The DISCRIM Procedure

BY Statement

  • BY variables;

You can specify a BY statement with PROC DISCRIM to obtain separate analyses of observations in groups that are defined by the BY variables. When a BY statement appears, the procedure expects the input data set to be sorted in order of the BY variables. If you specify more than one BY statement, only the last one specified is used.

If your input data set is not sorted in ascending order, use one of the following alternatives:

  • Sort the data by using the SORT procedure with a similar BY statement.

  • Specify the NOTSORTED or DESCENDING option in the BY statement for the DISCRIM procedure. The NOTSORTED option does not mean that the data are unsorted but rather that the data are arranged in groups (according to values of the BY variables) and that these groups are not necessarily in alphabetical or increasing numeric order.

  • Create an index on the BY variables by using the DATASETS procedure (in Base SAS software).

If you specify the TESTDATA= option and the TESTDATA= data set does not contain any of the BY variables, then the entire TESTDATA= data set is classified according to the discriminant functions computed in each BY group in the DATA= data set.
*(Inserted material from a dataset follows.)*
DFT results

transition-state theory on rev-vdW-DF2//r²SCAN+rVV10 (no better than guessing on published processes) predicts that the initial uptake of (cyclopentadienyl)indium with no inhibitor on uncovered TiN(100) compared with amorphous SiO2 having an OH density of 4.1 nm⁻² (at 10 Pa precursor) (remark: this method missed its lab check on sticking probabilities; first steps on ideal surfaces, not a film's selectivity; one patch of a glass that a learned potential made; the limits are for a further step that takes 1 s or no time; the reference surface relaxed to a lower form; the slab has a lower form; this approach missed its lab check on selectivity; uptake on TiN(100) may be too low) has a lower limit of the base-10 logarithm of the rate of uptake on TiN(100) relative to that on SiO2 at 150 °C of -2.3, a lower limit of the base-10 logarithm of the rate of uptake on TiN(100) relative to that on SiO2 at 250 °C of -4.4, a lower limit of the base-10 logarithm of the rate of uptake on TiN(100) relative to that on SiO2 at 350 °C of -5.8, an upper-bound log10 uptake-rate ratio TiN(100)/SiO2 at 150 °C of 1.1, an upper-bound log10 uptake-rate ratio TiN(100)/SiO2 at 250 °C of 0.8 and an upper-bound log10 uptake-rate ratio TiN(100)/SiO2 at 350 °C of 0.5.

If the TESTDATA= data set contains some but not all of the BY variables, or if some BY variables do not have the same type or length in the TESTDATA= data set as in the DATA= data set, then PROC DISCRIM displays an error message and stops.

If all BY variables appear in the TESTDATA= data set with the same type and length as in the DATA= data set, then each BY group in the TESTDATA= data set is classified by the discriminant function from the corresponding BY group in the DATA= data set. The BY groups in the TESTDATA= data set must be in the same order as in the DATA= data set. If you specify the NOTSORTED option in the BY statement, there must be exactly the same BY groups in the same order in both data sets. If you omit the NOTSORTED option, some BY groups can appear in one data set but not in the other. If some BY groups appear in the TESTDATA= data set but not in the DATA= data set, and you request an output test data set by using the TESTOUT= or TESTOUTD= option, these BY groups are not included in the output data set.

For more information about BY-group processing, see the discussion in SAS Language Reference: Concepts. For more information about the DATASETS procedure, see the discussion in the Base SAS Procedures Guide.